Hello,
I am not too experienced with dataframes, and was hoping to also check my understanding. Currently I am using ROOT 6.14. Essentially I was considering what to do when I don’t simply want to filter data but rather divide it into two or more sets over the cut. As an example, say we have a dataframe with columns “p” and “x”. We want to divide it into 3 categories in p and take find the mean “x”, i.e.
float cut_edges[]={0.0,2.0,3.0, 99.0}; //cuts defining 3 categories, 99 used for infinity for simplicity
ROOT::RDataFrame df(inputTree, inputFile, "x");
float x_Mean[3];
Now, one could put this in a for loop e.g.
for(int i=0; i<3; i++){
double lowbound=cut_edges[i];
double highbound=cut_edges[i+1];
auto dfCut=df.Filter([lowbound,highbound](float p){return (p<highbound && p>lowbound);},{"p"});
x_Mean[i]=*dfCut.Mean("x");
}
, but that would require loop over the tree several times (assuming I understand correctly).
On the other hand, writing the for loop line by line instead could be lazily done correct?
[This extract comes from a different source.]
First-principles data

We ran DFT (PBEsol) on trigonal gallium aluminum nitride GaAl2N3 (space group P3m1, no. 156) ((0001) plane strained biaxially by -2%) and found that its a-axis lattice constant is 3.063 Å, its c-axis lattice parameter is 7.718 Å, its D_calc is 4.389 g/cc, its mean NN distance is 1.885 Å, its smallest first-neighbour distance of aluminum is 1.878 Å and its first-shell Al bond distance (max.) is 1.892 Å. We ran DFT (PBEsol) on tetragonal intermetallic TaIrCo2 (space group P4/mmm, no. 123) and found that its a-axis lattice constant is 3.723 Å, its c-axis lattice parameter is 3.663 Å, its D_calc is 16.06 g/cc and its mean NN distance is 2.611 Å. We ran DFT (PBEsol) on B11 ZrAg (space group P4/nmm, no. 129) (under 6 GPa pressure) and found that its a-axis lattice constant is 3.398 Å, its c-axis lattice parameter is 6.421 Å, its D_calc is 8.921 g/cc, its mean NN distance is 2.836 Å, its smallest first-neighbour distance of zirconium is 2.863 Å and its first-shell Zr bond distance (max.) is 3.407 Å. In experiments on ZrAg (P4/nmm) at ambient pressure, a = 3.468, c = 6.603 Å (diffraction). When calcite-type CdCO3 (uniaxially strained by +0.75% along [0001]) is calculated with DFT (PBEsol), the a-axis lattice constant is 4.941 Å, the c-axis lattice parameter is 16.34 Å, the D_calc is 4.972 g/cc, the mean NN distance is 1.493 Å, the smallest first-neighbour distance of cadmium is 2.298 Å and the first-shell Cd bond distance (max.) is 2.298 Å. Measurements on unstrained CdCO3 (R-3c) find a = 4.92, c = 16.295 Å (powder XRD) and a density of 4.96 g/cm³. When zinc-blende BP (space group F-43m) is calculated with DFT (PBEsol), the a-axis lattice constant is 4.523 Å, the D_calc is 3.000 g/cc, the mean NN distance is 1.958 Å, the smallest first-neighbour distance of boron is 1.958 Å and the first-shell B bond distance (max.) is 1.958 Å. As measured, BP (F-43m) has a = 4.538 Å (zincblende, 298 K) and a density of 2.97 g/cm³ (cubic). When B2 AuZn (space group Pm-3m) (-0.5% uniaxial strain along [111]) is calculated with DFT (PBEsol), the a-axis lattice constant is 3.126 Å, the D_calc is 14.26 g/cc, the mean NN distance is 2.696 Å, the smallest first-neighbour distance of gold is 2.696 Å, the first-shell Au bond distance (max.) is 2.712 Å and the average strain perpendicular to the loading direction is 0.153 %. Experimentally, unstrained AuZn (CsCl type (B2), Pm-3m) has a = 3.152 Å. When MoP (space group P-6m2) (at 16 GPa) is calculated with DFT (PBEsol), the a-axis lattice constant is 3.131 Å, the c-axis lattice parameter is 3.134 Å, the D_calc is 7.921 g/cc, the mean NN distance is 2.392 Å, the smallest first-neighbour distance of molybdenum is 2.392 Å and the first-shell Mo bond distance (max.) is 2.392 Å. In the lab, MoP (WC type, P-6m2) at ambient pressure shows a = 3.223, c = 3.191 Å. In the lab, MoP (hexagonal, P-6m2) at ambient pressure shows a density of 7.34 g/cm³ (298 K). When C15 ZrMo2 (space group Fd-3m, no. 227) (under 5 GPa pressure) is calculated with DFT (PBEsol), the a-axis lattice constant is 7.472 Å, the D_calc is 9.017 g/cc, the mean NN distance is 2.794 Å, the smallest first-neighbour distance of molybdenum is 2.642 Å, the first-shell Mo bond distance (max.) is 2.642 Å and the ΔV/V is -2.309 %. Experiment gives ZrMo2 (C15 Laves, Fd-3m) at ambient pressure a density of 8605 kg/m³, or 8.605 g/cm³ (polycrystal, theoretical density from lattice constant, XRD). Experiment gives ZrMo2 (MgCu2 type, Fd-3m) at ambient pressure a = 7.581 Å. We ran DFT (PBEsol) on trigonal Al2PSb (space group P3m1, no. 156) and found that its a-axis lattice constant is 4.095 Å, its c-axis lattice parameter is 6.773 Å, its D_calc is 3.490 g/cc, its mean NN distance is 2.452 Å, its smallest first-neighbour distance of aluminum is 2.379 Å and its first-shell Al bond distance (max.) is 2.664 Å. We ran DFT (PBEsol) on α-Sc and found that its a-axis lattice constant is 3.277 Å, its c-axis lattice parameter is 5.082 Å, its D_calc is 3.159 g/cc and its mean NN distance is 3.168 Å. When it is measured, a = 3.308, c = 5.268 Å (alpha, hcp, 298 K) and the density is 2.99 g/cm³ (hexagonal, 298 K). When tetragonal strontium zinc nitride Sr2ZnN2 (space group I4/mmm, no. 139) (under 5 GPa pressure) is calculated with DFT (PBEsol), the a-axis lattice constant is 3.740 Å, the c-axis lattice parameter is 12.52 Å, the D_calc is 5.095 g/cc, the mean NN distance is 2.078 Å, the smallest first-neighbour distance of strontium is 2.486 Å and the first-shell Sr bond distance (max.) is 2.649 Å. When Sr2ZnN2 (I4/mmm) at ambient pressure is measured, a = 3.857, c = 12.935 Å (diffraction). When KI (space group Fm-3m) is calculated with DFT (PBEsol), the a-axis lattice constant is 7.015 Å, the D_calc is 3.195 g/cc, the mean NN distance is 3.507 Å and the average nearest-neighbor distance around K (CN = 6) is 3.507 Å. In experiments on KI (Fm-3m), a = 7.066 Å (fcc, 298 K) and the density is 3.13 g/cm³ (theoretical density). We ran r2SCAN meta-GGA on rhombohedral magnesium zinc oxide MgZnO2 (space group R3m, no. 160) and found that its a-axis lattice constant is 3.229 Å, its c-axis lattice parameter is 15.72 Å, its D_calc is 4.271 g/cc and its mean NN distance is 1.967 Å. When hexagonal tin germanide SnGe (space group P6_3mc, no. 186) is calculated with r2SCAN meta-GGA, the a-axis lattice constant is 4.318 Å, the c-axis lattice parameter is 7.121 Å, the D_calc is 5.526 g/cc and the mean NN distance is 2.649 Å. We ran DFT (PBEsol) on cubic vanadium iron antimonide VFeSb (space group F-43m, no. 216) (under 2 GPa pressure) and found that its a-axis lattice constant is 5.701 Å, its D_calc is 8.191 g/cc, its mean NN distance is 2.469 Å, its smallest first-neighbour distance of iron is 2.469 Å, its first-shell Fe bond distance (max.) is 2.469 Å and its ΔV/V is -1.086 %. Experimentally, VFeSb (half-Heusler, F-43m) at ambient pressure has a = 5.83 Å. When orthorhombic intermetallic TaNbMo2 (space group Cmm2, no. 35) is calculated with DFT (PBEsol), the a-axis lattice constant is 3.186 Å, the lattice constant b is 4.577 Å, the c-axis lattice parameter is 8.972 Å, the D_calc is 11.82 g/cc and the mean NN distance is 2.701 Å. We ran DFT (PBEsol) on trigonal Al2BAs3 (space group P3m1, no. 156) and found that its a-axis lattice constant is 3.802 Å, its c-axis lattice parameter is 9.508 Å, its D_calc is 4.040 g/cc, its mean NN distance is 2.267 Å, its smallest first-neighbour distance of aluminum is 2.390 Å and its first-shell Al bond distance (max.) is 2.467 Å. We ran DFT (PBEsol) on the indium arsenide InAs (under 3 GPa pressure) and found that its a-axis lattice constant is 5.992 Å, its D_calc is 5.858 g/cc, its mean NN distance is 2.595 Å, its smallest first-neighbour distance of arsenic is 2.595 Å, its first-shell As bond distance (max.) is 2.595 Å and its ΔV/V is -4.662 %. Experimentally, InAs (F-43m) at ambient pressure has a density of 5.66 g/cm³ (300 K). Experimentally, InAs (cubic, F-43m) at ambient pressure has a = 6.058 Å. When AlBNAs (space group R3m) (at 2 GPa) is calculated with DFT (PBEsol), the a-axis lattice constant is 3.238 Å, the c-axis lattice parameter is 16.19 Å, the D_calc is 4.295 g/cc, the mean NN distance is 1.785 Å, the smallest first-neighbour distance of aluminum is 1.947 Å and the first-shell Al bond distance (max.) is 1.947 Å. We ran DFT (PBEsol) on orthorhombic lithium carbide LiC (space group Immm, no. 71) ((001) plane strained biaxially by +0.8%) and found that its a-axis lattice constant is 3.601 Å, its lattice constant b is 4.844 Å, its c-axis lattice parameter is 5.289 Å, its D_calc is 1.365 g/cc, its mean NN distance is 1.726 Å and its smallest first-neighbour distance of carbon is 1.260 Å. As measured, LiC (Immm) has a = 3.656, b = 4.834, c = 5.442 Å (single crystal, powder X-ray diffraction, on the paper's own axes). As measured, unstrained LiC (orthorhombic, Immm) has a density of 1.3 g/cm³. We ran rev-vdW-DF2 on rhombohedral Ge2STe (space group R3m, no. 160) ((0001) plane strained biaxially by +0.75%) and found that its a-axis lattice constant is 4.042 Å, its c-axis lattice parameter is 20.33 Å, its D_calc is 5.280 g/cc, its mean NN distance is 2.719 Å, its smallest first-neighbour distance of sulfur is 2.616 Å and its first-shell S bond distance (max.) is 2.616 Å. When pyrite FeS2 (space group Pa-3, no. 205) is calculated with DFT (PBEsol), the a-axis lattice constant is 5.328 Å, the D_calc is 5.268 g/cc, the mean NN distance is 2.191 Å, the smallest first-neighbour distance of iron is 2.221 Å and the first-shell Fe bond distance (max.) is 2.221 Å. Experiment gives it a = 5.42 Å (C2 (pyrite type), diffraction) and a density of 5 g/cm³ (298 K). We ran r2SCAN meta-GGA on tiemannite (HgSe) (under 2 GPa pressure) and found that its a-axis lattice constant is 6.118 Å, its D_calc is 8.109 g/cc, its mean NN distance is 2.649 Å, its smallest first-neighbour distance of mercury is 2.649 Å, its first-shell Hg bond distance (max.) is 2.649 Å and its ΔV/V is -3.590 %. Experiment gives HgSe (F-43m) at ambient pressure a density of 8.25 g/cm³ (300 K). Experiment gives HgSe (zincblende, F-43m) at ambient pressure a = 6.085 Å (300 K). We ran DFT (PBEsol) on rhombohedral calcium nitride Ca2N (space group R-3m, no. 166) ((0001) plane strained biaxially by -1.5%) and found that its a-axis lattice constant is 3.504 Å, its c-axis lattice parameter is 19.09 Å, its D_calc is 2.311 g/cc, its mean NN distance is 2.381 Å, its smallest first-neighbour distance of calcium is 2.381 Å and its first-shell Ca bond distance (max.) is 2.381 Å. As measured, unstrained Ca2N (R-3m) has a = 3.624, c = 19.1 Å (powder diffraction).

E.g.
auto dfCut1=df.Filter([cut_edges[0],cut_edges[1]](float p){return (p<cut_edges[1] && p>cut_edges[0]);},{"p"});
auto dfCut2=df.Filter([cut_edges[1],cut_edges[2]](float p){return (p<cut_edges[2] && p>cut_edges[1]);},{"p"});
auto dfCut3=df.Filter([cut_edges[2],cut_edges[3]](float p){return (p<cut_edges[3] && p>cut_edges[2]);},{"p"});
x_Mean[0]=*dfCut1.Mean("x");
x_Mean[1]=*dfCut2.Mean("x");
x_Mean[2]=*dfCut3.Mean("x");
Would this require only one loop through the data?
Now if I wanted an arbitrary number of divisions, this method becomes impractical, and I would think there is a more elegant way to divide up a dataframe. Is there any efficient ways of writing this sort of code? I didn’t see anything quite like it in the tutorials.